I’m not very clear on what the value of these tests could possibly be. Unless John White made a secret deal with PARCC to get the assessments for free (he is still a PARCC Governing board member so I wouldn’t rule that out) or PARCC has accepted the risk of contentious legal battles over any payments made, they are not true PARCC assessments. They will not be comparable to last year. They will not be comparable to next year. They may be rigged to be similar to PARCC using combinations of last year’s test and new items the state may have used micro contracts to generate.

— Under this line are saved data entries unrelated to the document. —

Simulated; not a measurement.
{"material": "amorphous Ta₅₁Si₃₅Hf₁₄ oxide", "nominal_atomic_percent": {"Hf": 4.3, "O": 69.28, "Si": 10.75, "Ta": 15.67}, "how_its_cells_were_made": "The learned potential PET-MAD-S 1.6 cooled 6 melts of about 102 atoms (starting temperature 4300 to 4500 K) at 95 to 99 K/ps, with its pressure corrected to DFT's, to 45% of their starting temperature, and then to 300 K in a few ps. VASP, in r²SCAN+rVV10 without spin, then relaxed each glass's atoms and volume at 0 K. Springs kept the hot anions from pairing. So fast a quench leaves more disorder than a real glass has, and the composition may really crystallise or unmix.", "cells": 6, "density": {"method": "The volume that VASP's r²SCAN+rVV10 gave after the learned potential's quench.", "known_error": "It was 4% from the measured density (root mean square) in 45 oxide glasses and dense films.", "caution": "Some of these results are doubtful; see the notes after them.", "g_per_cm3": 5.74, "notes_on_the_results": {"caution": ["In cell 5, 7.8% of the volume lies over 2.2 Å from any atom, where another cell of this glass has 1%. Such holes can put the density, the conductivity and the dielectric constants far under a dense film's."]}}, "thermal_conductivity": {"method": "Calculated by the harmonic theory of Allen and Feldman, in r²SCAN+rVV10 without spin, by our plane-wave PAW DFT code. That relaxed each cell's atoms again at its volume, to 0.003 eV/Å, and found its force constants by perturbation theory, at 500 eV and Γ. They were interpolated to 4×4×4 wavevectors, with the long-ranged forces of the Born charges. A mode's diffusivity sums its couplings to the others by the heat flux, and we gave that sum's delta function a Gaussian's standard deviation of 1.2 meV, which is four spacings of the lower half of the modes. The modes have Bose–Einstein statistics, and the structure is frozen at every temperature. Anharmonicity, the long free paths of sound waves, any electrons' heat and a film's interfaces are left out.", "known_error": "It usually reads low, and it failed its check on films. For about 55 bulk oxide glasses at room temperature, it gave a median 0.8 of the measured value, and 0.65 to 1.1 for eight in ten. About a quarter of those were measured as diffusivities, which we multiplied by our own heat capacities. For 19 oxide and nitride films the median was 0.8 too, but that range was 0.5 to 1.6, and it predicted the changes between one laboratory's films no better than assuming none. In–Zn and In–Ga–Zn oxides read 0.45 to 0.75, and no oxide of Hf or Zr could be checked. Other temperatures are nearly unchecked, and the cold values can be much lower still, as Si₃N₄'s was at 100 K.", "numerical_tests": "In tests on three to fourteen oxide cells each, other k-points, a higher cutoff or HSE06 moved the value at 300 K by under 2%. Twice the atoms moved Al₂O₃'s by 2%, and SiO₂'s by −1 ± 8%. VASP's force constants, with our own sum, agreed within 3% in two cells.", "cautions": ["Some of these results are doubtful; see the notes after them."], "at_300_k_w_per_m_k": 0.597, "its_standard_error_over_the_cells": 0.02, "by_cell_at_300_k_w_per_m_k": {"1": 0.541, "2": 0.651, "3": 0.65, "4": 0.568, "5": 0.56, "6": 0.611}, "thermal_diffusivity_at_300_k_mm2_per_s": 0.303, "by_temperature_w_per_m_k": {"100 K": 0.325, "150 K": 0.428, "200 K": 0.501, "250 K": 0.555, "300 K": 0.597, "400 K": 0.655, "500 K": 0.692, "600 K": 0.716}, "notes_on_the_results": {"cautions": ["In cells 1 and 3, some interpolated modes away from Γ are imaginary, and are left out."]}}, "minimum_thermal_conductivity": {"method": "Cahill and Pohl's formula, for comparison, with the speeds of sound from Voigt's averages of VASP's r²SCAN+rVV10 elastic constants. For those a learned potential proposed how the ions follow a strain.", "known_error": "For about 75 oxides and nitrides, the value at 300 K was a median 1.0 times the measured one, and 0.7 to 1.6 for eight in ten. Such cells' Young's moduli average about a fifth under the measured ones, so the speeds are probably a tenth low.", "longitudinal_and_transverse_speeds_km_per_s": [4.2, 2.34], "at_300_k_w_per_m_k": 0.77, "at_high_temperature_w_per_m_k": 0.83}, "thermodynamics": {"method": "Our harmonic sums over the same r²SCAN+rVV10 modes of our DFT code, at constant volume.", "known_error": "They weren't checked against measurements. They leave out anharmonicity, expansion, the glass transition and the configurational entropy.", "heat_capacity_j_per_g_k": {"100 K": 0.144, "150 K": 0.212, "200 K": 0.267, "250 K": 0.31, "300 K": 0.344, "400 K": 0.392, "500 K": 0.422, "600 K": 0.441}, "vibrational_entropy_at_300_k_j_per_k_and_mole_of_atoms": 18.5, "zero_point_energy_mev_per_atom": 82.0}, "vibrations": {"method": "Our sums over the same harmonic r²SCAN+rVV10 modes and Allen–Feldman diffusivities of our DFT code, with the cells pooled. A participation ratio is 1 where all atoms share a mode's energy equally.", "known_error": "They weren't checked against measurements. In four cells of various glasses, VASP's wavenumbers agreed within about 5 cm⁻¹ (root mean square). So small a cell describes the lowest band poorly, and overstates a localised mode's participation ratio.", "columns": ["per cent of the modes", "their mean diffusivity in mm²/s", "per cent of the conductivity at 300 K", "their mean participation ratio at Γ", "per cent of the infrared intensity at Γ, by the Born charges of every cell"], "by_wavenumber_per_cm": {"0 to 100": [10.1, 0.561, 26.8, 0.24, 0.4], "100 to 200": [15.3, 0.348, 24.5, 0.35, 2.6], "200 to 300": [15.0, 0.284, 18.2, 0.39, 7.8], "300 to 400": [13.5, 0.258, 13.3, 0.35, 10.3], "400 to 500": [10.3, 0.165, 5.6, 0.24, 8.5], "500 to 600": [8.1, 0.132, 3.0, 0.18, 9.7], "600 to 700": [6.8, 0.186, 2.8, 0.16, 14.3], "700 to 800": [4.8, 0.234, 2.0, 0.15, 12.7], "800 to 900": [4.6, 0.239, 1.5, 0.16, 11.5], "900 to 1000": [4.8, 0.23, 1.2, 0.15, 10.6], "1000 to 1100": [4.9, 0.226, 0.9, 0.13, 8.6], "1100 to 1200": [1.6, 0.13, 0.1, 0.06, 2.9], "1200 to 1300": [0.1, 0.015, 0.0, 0.02, 0.2]}}, "dielectric_response": {"method": "Perturbation theory in r²SCAN+rVV10 by our DFT code, on a shifted 2×2×2 mesh, with the ions' part from the harmonic modes at Γ. One soft mode can dominate that part in a cell, so these are medians over every cell.", "known_error": "These weren't themselves checked against measurements. In 356 oxide cells both constants were a median 2% above those of a method in VASP, whose static constant erred by about 25% against measured oxides. That one was 1.6 to 1.8 times too high for five of nine films with much La or Zr, and only 0.4 to 0.6 of the four highest measured constants, those of Nb₂O₅, SrTa₂O₆, LaLuO₃ and a bismuth borate.", "electronic_dielectric_constant": 3.33, "static_dielectric_constant": 11.0, "mean_born_charges_e": {"Hf": 4.9, "O": -2.14, "Si": 3.79, "Ta": 5.49}}, "run_times": ["r²SCAN+rVV10 relaxation, perturbation theory with a field and Allen–Feldman sums in our DFT code, 6 runs (101 to 104 atoms): 563 to 1,769 s each on 16 vCPUs (AMD EPYC)."]}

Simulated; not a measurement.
{"formula": "Pb3Bi2F12", "space_group": "P1", "property": "relaxed structure and formation energy", "method": {"name": "r²SCAN", "program": "dft", "known_error": "On oxides and halides in our tests, it missed measured formation enthalpies by 0.07 eV per atom and volumes by 1% on average. Its competing phases and elements may have used any of our builds. Put on one zero, their energies agreed within 0.13 meV per atom in nine of ten, but about one magnetic run in fifty ended in another state."}, "notes": ["The values with spin–orbit coupling rest on a further run, with no atom moved. All the others leave it out. In our tests on four compounds of Pb, formation energies lay 0.12 eV per atom below measured enthalpies on average without the coupling, and 0.03 below with it.", "The hull is built from a list of measured and predicted phases of these elements, in the same method. Most of those were relaxed by a learned potential and then loosely by DFT, which in a few left the potential's cell as it was.", "Without spin–orbit coupling, which lowers free atoms of Tl, Pb, Bi and Po, the cohesive energy is too high.", "A label such as Pb1 counts that element's sites, in the structure's order.", "The formation energy is relative to fcc Pb, rhombohedral Bi and F₂ molecules.", "Our list of phases has no other structure of this formula, so none was compared.", "The relaxed crystal is itself among the listed phases, one from the Materials Project.", "Without spin–orbit coupling, the gap in r²SCAN of a compound of Pb, Bi or Po can be far wider than the real one, as it is in PbTe and Bi₂Te₃.", "With spin–orbit coupling a gap in r²SCAN is usually too narrow, so it needn't be nearer the real one than the gap without."], "values": {"formation_energy_eV_per_atom": -2.55, "energy_above_hull_meV_per_atom": 56, "cohesive_energy_eV_per_atom": 3.94, "band_gap_eV": 5.07, "gap_is_direct": false, "least_direct_gap_eV": 5.13, "density_g_per_cm3": 7.91, "volume_Å3_per_atom": 15.64, "magnetic_order": "none", "formation_energy_with_spin_orbit_eV_per_atom": -2.413, "band_gap_with_spin_orbit_eV": 4.11, "least_direct_gap_with_spin_orbit_eV": 4.19, "dimensions_of_bonding": 3, "is_polar": true, "nearest_neighbours_Å": {"Bi–F": 2.12, "Pb–F": 2.44}, "neighbours": {"Pb1 and Pb2": "8 F at 2.44 to 2.72 Å [PbF₈ cube; more F from 3.06 Å]", "Pb3": "8 F at 2.47 to 2.61 Å [PbF₈ cube]", "Bi1": "9 F (6 at 2.17 to 2.56 and 3 at 2.90 to 2.97 Å) [1 more F at 3.24 Å]", "Bi2": "7 F (6 at 2.12 to 2.51 and 1 at 2.83 Å) [2 more F at 3.03 to 3.11 Å]", "F1": "2 Bi at 2.20 and 2.35 Å (139° apart) and 1 Pb at 2.68 Å", "F2, F6, F7 and F11": "4 Pb at 2.47 to 2.72 Å", "F3 and F8": "3 Bi (2 at 2.21 to 2.35 and 1 at 2.83 to 2.94 Å, the nearest two 141 to 144° apart)", "F4 and F9": "1 Bi at 2.39 to 2.56 Å and 3 Pb at 2.44 to 2.69 Å", "F5": "1 Bi at 2.12 Å", "F10": "2 Bi at 2.17 and 2.51 Å (120° apart)", "F12": "3 Bi (1 at 2.22, 1 at 2.90 and 1 at 2.97 Å) and 1 Pb at 2.44 Å"}, "shortest_distances_of_other_pairs_Å": {"Pb–Bi": 3.92}, "lowest_mixture_of_other_formulas": [{"formula": "Pb4Bi3F17", "space_group": "P1", "share_of_atoms": 0.941, "formation_energy_eV_per_atom": -2.608, "structure_is_by_analogy": true}, {"formula": "PbF2", "space_group": "Fm-3m", "share_of_atoms": 0.059, "formation_energy_eV_per_atom": -2.557, "structure_is_from": "the Materials Project"}], "energy_above_that_mixture_meV_per_atom": 56}, "structure": {"cell": {"a": 4.26, "b": 4.26, "c": 17.096, "alpha": 85.17, "beta": 84.06, "gamma": 59.58}, "sites": [["Pb", "1a", 0, 0, 0], ["Pb", "1a", 0.2195, 0.2595, 0.3972], ["Pb", "1a", 0.601, 0.6345, 0.1991], ["Bi", "1a", 0.4908, 0.3308, 0.7943], ["Bi", "1a", 0.9158, 0.8553, 0.5843], ["F", "1a", 0.0911, 0.2574, 0.5543], ["F", "1a", 0.2551, 0.2907, 0.2494], ["F", "1a", 0.3388, 0.4635, 0.6624], ["F", "1a", 0.3573, 0.3451, 0.9437], ["F", "1a", 0.4215, 0.613, 0.5165], ["F", "1a", 0.5378, 0.6151, 0.3443], ["F", "1a", 0.6587, 0.6602, 0.0455], ["F", "1a", 0.6941, 0.7222, 0.7876], ["F", "1a", 0.8281, 0.9359, 0.4468], ["F", "1a", 0.9553, 0.1061, 0.7083], ["F", "1a", 0.9521, 0.9736, 0.1521], ["F", "1a", 1.0023, 1.0461, 0.8566]], "relaxed_in": "r²SCAN", "before_relaxation": {"source": "a calculated one from the Materials Project", "space_group": "P1", "cell": {"a": 4.324, "b": 4.335, "c": 17.256, "alpha": 84.65, "beta": 83.78, "gamma": 60.31}, "sites": [["Pb", "1a", 0, 0, 0], ["Pb", "1a", 0.2207, 0.1996, 0.3988], ["Pb", "1a", 0.6135, 0.6277, 0.2], ["Bi", "1a", 0.4944, 0.2559, 0.7953], ["Bi", "1a", 0.9229, 0.8174, 0.586], ["F", "1a", 0.0676, 0.2489, 0.553], ["F", "1a", 0.2654, 0.2806, 0.2473], ["F", "1a", 0.3453, 0.4044, 0.661], ["F", "1a", 0.3482, 0.294, 0.9382], ["F", "1a", 0.4102, 0.6224, 0.5157], ["F", "1a", 0.5333, 0.6103, 0.342], ["F", "1a", 0.6502, 0.6309, 0.0411], ["F", "1a", 0.6906, 0.6532, 0.7903], ["F", "1a", 0.8184, 0.9259, 0.4462], ["F", "1a", 0.9594, 0.0352, 0.7075], ["F", "1a", 0.969, 0.97, 0.1503], ["F", "1a", 0.9983, 0.986, 0.8568]]}}, "notes_on_the_results": {"notes": ["DFT reaches this structure both by itself and after a learned potential has taken the relaxation's first steps. No distortion of lower symmetry was looked for, except any that an order of spins or orbitals brings, so the crystal may be unstable against one.", "Through its 8 F, Pb1 shares edges with 9 Pb and 3 Bi. Through its 8 F, Pb2 shares edges with 9 Pb and 2 Bi, and a corner with 1 Bi. Through its 8 F, Pb3 shares edges with 12 Pb. Through its 9 F, Bi1 shares edges with 3 Pb and 7 Bi, and a corner with 1 Bi. Through its 7 F, Bi2 shares edges with 2 Pb and 1 Bi, and corners with 1 Pb and 5 Bi.", "No moments survive from a start with parallel spins.", "The band gap is indirect, from a point near k = (0.66, 0.32, −0.11) to the zone-boundary point k = (0, 0.5, 0.5). The least direct gap lies at a point near k = (0, 0.46, −0.41). Here k is in the reciprocal axes of the conventional cell."]}, "run_times": {"relaxation_and_ground_state": ["The learned potential PET-MAD, first guess at the structure, which DFT may not use (17 atoms): 24 s on 4 vCPUs (Intel Xeon).", "r²SCAN single point, 3 runs (17 atoms): from 30 s (30 k-points) to 87 s (48 k-points, spin-polarised) on 4 vCPUs (Intel Xeon), summing to 3.4 min.", "r²SCAN relaxation (17 atoms, 48 k-points, 11 steps): 5 s on one H100 GPU.", "r²SCAN relaxation, 2 runs (17 atoms, 30 k-points): 24 s (6 steps) and 35 s (8 steps) on 4 vCPUs (Intel Xeon).", "r²SCAN relaxation (17 atoms, 180 k-points, 2 steps): 33 s on 16 vCPUs (Intel Xeon).", "r²SCAN single point with band energies (17 atoms, 48 k-points, bands at 120 k-points): 19 s on 16 vCPUs (AMD EPYC).", "r²SCAN single point with band energies, 2 runs (17 atoms, 48 k-points): 21 s (bands at 45 k-points) and 1.9 min (bands at 60 k-points) on 4 vCPUs.", "r²SCAN+SOC single point with band energies, 2 runs (17 atoms, 30 k-points): 15 s (bands at 15 k-points) and 25 s (with a search for the band edges over many further k-points) on 16 vCPUs (AMD EPYC).", "Together these used 53 vCPU-minutes and 5 s of an H100."]}}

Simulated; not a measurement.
{"formula": "Sr2RhIrN2", "space_group": "Pmmm", "property": "optical response and colour of a metal", "method": {"name": "r²SCAN", "program": "dft", "known_error": "In our tests on 21 metals, its reflectance near 633 nm missed the measured one by 4 percentage points in the median, but by 19 to 28 in copper, TiN and AuAl₂, and in an earlier test by 38 in VN."}, "notes": ["The spectrum is that of independent particles, without local fields or spin–orbit coupling. The free electrons' damping isn't calculated, but taken as 0.1 eV. The transitions between bands are smeared by 0.1 eV, and their lifetimes, which would smooth peaks and dips, are left out.", "A reflectance is a flat surface's at normal incidence, and the colour is that of its mirror reflection in daylight. They and ε are means over polarisations. The film is free-standing and has that mean ε, and the sunlight is AM1.5G. The sphere is far smaller than the wavelength, and a value for a range is a mean over photon energy. The dip is the lowest clear local minimum from 390 to 750 nm, and its place is only rough.", "The lowest plasmon is taken as the first energy at which ε₁ rises through zero with an ε₂ under 2, or under 5 if that zero is sharp. The strongest peak of energy loss can lie far higher. Over 8 eV ε₁ often grazes zero, so the plasmon can be many eV wide, and another zero could have counted. Its energy hasn't been tested against measurement."], "values": {"unscreened_plasma_energy_of_free_electrons_eV": 5.37, "least_unscreened_plasma_energy_over_polarisations_eV": 1.56, "polarisation_of_plasmon_and_onset": "along a", "lowest_plasmon_eV": 12.73, "interband_onset_eV": null, "reflectance_percent": {"450 nm": 41, "550 nm": 41, "633 nm": 52, "650 nm": 55}, "permittivity_at_633_nm": {"ε1": -2.1, "ε2": 4.2}, "dip_in_reflectance": {"wavelength_nm": 480, "reflectance_percent": 37}, "interband_ε2": {"0.5 eV": 22, "0.75 eV": 16, "1 eV": 9.0, "1.25 eV": 6.9, "1.5 eV": 6.9, "2 eV": 4.0, "3 eV": 9.3, "5 eV": 3.2}, "plasmonic_quality_−ε1/ε2_at_633_nm": 0.49, "colour_CIELAB": {"L*": 71, "a*": 8, "b*": 1, "C*": 8}, "sunlight_absorbed_by_an_opaque_piece_percent": 43, "daylight_through_a_10_nm_film_percent": 60, "width_of_hyperbolic_range_eV": 0.47, "absorption_of_a_small_sphere_in_water_um2_per_um3": {"400 to 700 nm": 27, "700 to 1350 nm": 5.9}, "mean_interband_ε2_from_800_to_2500_nm": 11}, "structure": {"cell": {"a": 3.737, "b": 3.777, "c": 7.871}, "sites": [["Sr", "2q", 0, 0, 0.2485], ["Rh", "1f", 0.5, 0.5, 0], ["Ir", "1h", 0.5, 0.5, 0.5], ["N", "1b", 0.5, 0, 0], ["N", "1g", 0, 0.5, 0.5]], "relaxed_in": "r²SCAN", "starting_structure": "a calculated one from the Open Quantum Materials Database"}, "ground_state": {"method": "r²SCAN", "program": "dft", "energy_above_hull_meV_per_atom": 0, "magnetic_order": "none"}, "notes_on_the_results": {"notes": ["The free electrons' plasma energy is 5.37 eV (6.8 along a, 6.2 along b and 1.6 along c). The plasmon is given for light polarised along a, where the crystal conducts best. That polarisation's ε₁ first rises through zero at 4.28 eV, but with an ε₂ of 2.9 that is too damped to count as a plasmon. With such a loss a zero counts only if its width is under a fifth of its energy, and this one's width is 2.30 eV. The lowest zero that is sharp, or has little loss, is the plasmon at 12.73 eV.", "Up to 8 eV, the mean ε₂ of the transitions between bands has a local peak of 9.5 at 3.0 eV. For light polarised along a, the ε₂ of the transitions between bands is already over 1 at 0.3 eV, the lowest energy that is looked at, so no onset is given. A clear window, in which it stays under 1 just above the plasmon, is looked for only where the plasmon lies under 5 eV.", "At 633 nm, by axis, ε is −6.1 + 4.0i along a, −6.3 + 5.0i along b and 6.2 + 3.7i along c. Depending on the polarisation, it reflects 69% along a, 66% along b and 23% along c, a contrast of 46 points.", "Between 0.5 and 5 eV, a small sphere of it in water absorbs with its most prominent peak at 3.76 eV, where its cross-section for each volume is 70 μm² per μm³ and ε is −1.4 + 3.2i for the polarisation that absorbs most. The sphere's plasmon needs ε₁ near −3.5 and a small ε₂.", "From 1.58 eV to 2.05 eV the crystal is hyperbolic: ε₁ is negative for one polarisation and positive for another, and in both larger in size than ε₂. The loss matters least at 1.94 eV, where ε is −6.5 + 4.0i along a, −6.8 + 5.0i along b and 6.1 + 3.7i along c. Its lower end is set by the positive ε₁, and just beyond it ε is 5.1 + 5.1i along c. Its upper end is set by the negative ε₁, and just beyond it ε is −3.9 + 4.1i along a."]}, "run_times": {"this_property": ["r²SCAN single point with independent-particle optics (6 atoms, 512 k-points, 87 bands, k·p interpolation between the k-points): 75 s on 4 vCPUs (AMD EPYC)."]}}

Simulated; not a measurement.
{"formula": "C2H10As2N2O4", "space_group": "C2/c", "property": "point defect", "of": {"defect": "F on O's site", "site": ["O", "8f", 0.1612, 0.4979, 0.5163]}, "method": {"name": "HSE06 supercell at one k-point, with the atoms held where r²SCAN+rVV10 left them after a search in PBEsol, and corrected for its size", "program": "VASP 6.6.1, with our DFT code for the band gap and the permittivities, and pydefect 0.10.1 for the correction"}, "notes": ["Charges from +1 to −1 were calculated, in a supercell of 120 atoms whose images lie 11.3 Å apart. There, at one mean-value k-point, away from Γ, VASP relaxed 13 defect structures with PBEsol, and then, with r²SCAN+rVV10, the best at each charge that the defect held. A relaxation stops, often at its first step in the second functional, once it is predicted to gain under 4 meV more in the first or 8 meV in the second, and that gain is counted. One that runs out of steps may have up to 50 meV left. The size correction (after Kumagai and Oba) uses a static permittivity of 4.5 to 7.3 by axis. Of two sites it is on the one that is lowest at a charge of +1, by 0.39 eV in PBEsol. Its other charges were started only there, and on another site its levels may differ.", "Only the nearest neighbours are listed, so longer bonds may be left out.", "The remaining notes are on the crystal's structure and ground state.", "The gap in r²SCAN+rVV10 is typically 20 to 30% too narrow, by our tests."], "caution": "Some of these results are doubtful; see the notes after them.", "structure": {"cell": {"a": 17.807, "b": 4.656, "c": 12.819, "beta": 133.5}, "sites": [["C", "8f", 0.0412, 0.0017, 0.2473], ["H", "8f", 0.034, 0.1871, 0.6904], ["H", "8f", 0.0343, 0.193, 0.1918], ["H", "8f", 0.1514, 0.1834, 0.451], ["H", "8f", 0.1517, 0.1881, 0.9489], ["H", "8f", 0.2048, 0.0024, 0.401], ["As", "8f", 0.1661, 0.4746, 0.1547], ["O", "8f", 0.1612, 0.4979, 0.5163], ["O", "8f", 0.2008, 0.0973, 0.1981], ["N", "8f", 0.1438, -0.0003, 0.3956]], "relaxed_in": "r²SCAN+rVV10", "starting_structure": "a measured one from the Crystallography Open Database"}, "values": {"host_band_gap_eV": 4.77, "stable_charges": [1, 0, -1], "transition_levels": [{"charges": "+1/0", "above_valence_band_eV": 2.59, "below_conduction_band_eV": 2.18}, {"charges": "0/-1", "above_valence_band_eV": 3.51, "below_conduction_band_eV": 1.26}]}, "ground_state": {"method": "r²SCAN+rVV10", "program": "our DFT code", "energy_above_hull_meV_per_atom": 93, "magnetic_order": "none"}, "notes_on_the_results": {"notes": ["VASP then ran HSE06 on three of the defect's structures and on the perfect cell, with the atoms held. Those are the states that were stable in r²SCAN or might become so, and the hybrid hasn't tested any other charge. The valence-band top is the perfect cell's highest level, moved by r²SCAN's step from its k-point to the true top, and the gap of 4.8 eV is HSE06's by our DFT code.", "As the Fermi level rises through the gap, the defect's charge goes from +1 to 0, then −1. (+1/0) lies 2.59 eV above the valence-band top and 2.18 eV below the conduction-band bottom. (0/−1) lies 3.51 eV above the valence-band top and 1.26 eV below the conduction-band bottom.", "Counting from the valence-band top, the study from r²SCAN+rVV10's energies, in the same gap, has (+1/0) at 2.39 eV; (0/−1) at 3.40 eV.", "At a charge of +1, it has 1 As at 1.84 Å and 2 H at 1.86 to 1.92 Å, where O had 3 H at 1.64 to 1.83 Å and 1 As at 1.72 Å (of which 1 H is now 2.45 Å away), and lies 0.5 Å off the site. At a charge of 0, with one unpaired electron and 75% of the atoms' spin on one As, it has 3 H at 1.50 to 1.85 Å, where O had 3 H at 1.64 to 1.83 Å and 1 As at 1.72 Å (of which 1 As is now 2.70 Å away), and lies 0.5 Å off the site. At a charge of −1, it has 2 H at 1.44 Å, where O had 3 H at 1.64 to 1.83 Å and 1 As at 1.72 Å (of which 1 H is now 2.14 Å away and 1 As is now 3.39 Å away), and lies 1.2 Å off the site, and one O atom has moved 0.7 Å towards the defect's site.", "At a charge of −1, HSE06 leaves a force of 0.7 eV/Å, net of any in the perfect cell, on an atom, so that state might gain up to some tenths of an eV by relaxing.", "HSE06 often makes so wide a gap too narrow, by a few tenths of an eV or, in the widest, by over 2 eV, so levels may lie further from one edge or both than is given, and one just inside the true gap may be missed."], "on_the_method": {"known_error": "Twenty donors' levels were 0.13 eV from measured ones on average, but the eight deeper than 0.1 eV were 0.3 off and the worst 1.2."}}, "run_times": {"this_property": ["Our DFT code, r²SCAN single point (40 atoms, 24 k-points): 20 s on 4 vCPUs (AMD EPYC).", "Our DFT code, r²SCAN single point (40 atoms, 120 k-points): 12 s on 16 vCPUs (AMD EPYC).", "Our DFT code, r²SCAN single point with band energies, 3 runs (40 atoms, 24 k-points): from 8 s (bands at 22 k-points) to 10 s (bands at 64 k-points) on 16 vCPUs (AMD EPYC), summing to 27 s.", "Our DFT code, HSE06 single point with band energies (40 atoms, 24 k-points, bands at 3 k-points): 2.0 min on 16 vCPUs (AMD EPYC).", "Our DFT code, r²SCAN single point with band energies (40 atoms, 60 k-points, bands at 4 k-points): 7 s on 16 vCPUs (AMD EPYC).", "Our DFT code, r²SCAN DFPT Γ-point phonons, permittivity and Born charges with their ground state (40 atoms, 24 k-points, further k-points of its own for the field's response): 40 s on 16 vCPUs (AMD EPYC).", "pydefect, finite-size charge corrections, 15 runs: 2 to 3 s each on 4 vCPUs, summing to 33 s.", "Its runs, timed or not, include those on the perfect crystal, and the semilocal search for the defect's structures."]}}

What I can tell you is this. These test booklets have already been printed or are in the process of being printed by DRC, the State’s longtime testing vendor. When I worked at LDOE 3 years ago it took months to print the hundreds of thousands of test booklets they have to prepare each year. DRC needed enrollment data from us in November or December to “precode” (pre-fill site code, name, DOB, grade level, etc) the majority of the test booklets give to students. Someone should be able to require John White turn over a sample test booklet to see how they are portraying the test they will be giving in a few months. Will they be calling it PARCC, iLeap, iPARCC, ParccLEAP? Who knows? What I am sure of is I’m glad I don’t have to make a decision on this till at least next year.
Would you like to see a sample/practice PARCC test?
I was recently told by a parent that they tried the 7th grade math portion with their child and failed miserably. Common Core, which these tests are based on, was not phased in. That means many kids in higher grades will not be able to pass these tests because they were never taught the material. Because these tests are designed for kids to fail initially in the higher, unprepared grades as has happened in States like New York that gave these exams last year, parents are concerned this will lead to school takeovers anyways, as well as some mental anguish for their children. In some schools these tests are emphasized a great deal and a lot of stress is put on kids to perform. Some kids can shrug it off, and others can take this type of failure pretty hard and it can damage their self-esteem.
I know from experience I hate this type of situation. I’ve had teachers that tested us on subject material we were not taught or even assigned and it did impact my attitude towards school and my teachers in very negative ways. I lost respect for those teachers, lost respect for the subject material, and tuned out. It did not inspire me to “try harder”. It just made me think tests and schools were stupid. Perhaps now I would handle that differently? It’s hard to say, but children are not little adults. Scholastic achievement might be tied to their self-esteem and identity, and they may not have other experience or achievements to anchor themselves. If I had this concern, if I thought my children would be impacted like I was, I can guarantee I would consider opting my children out.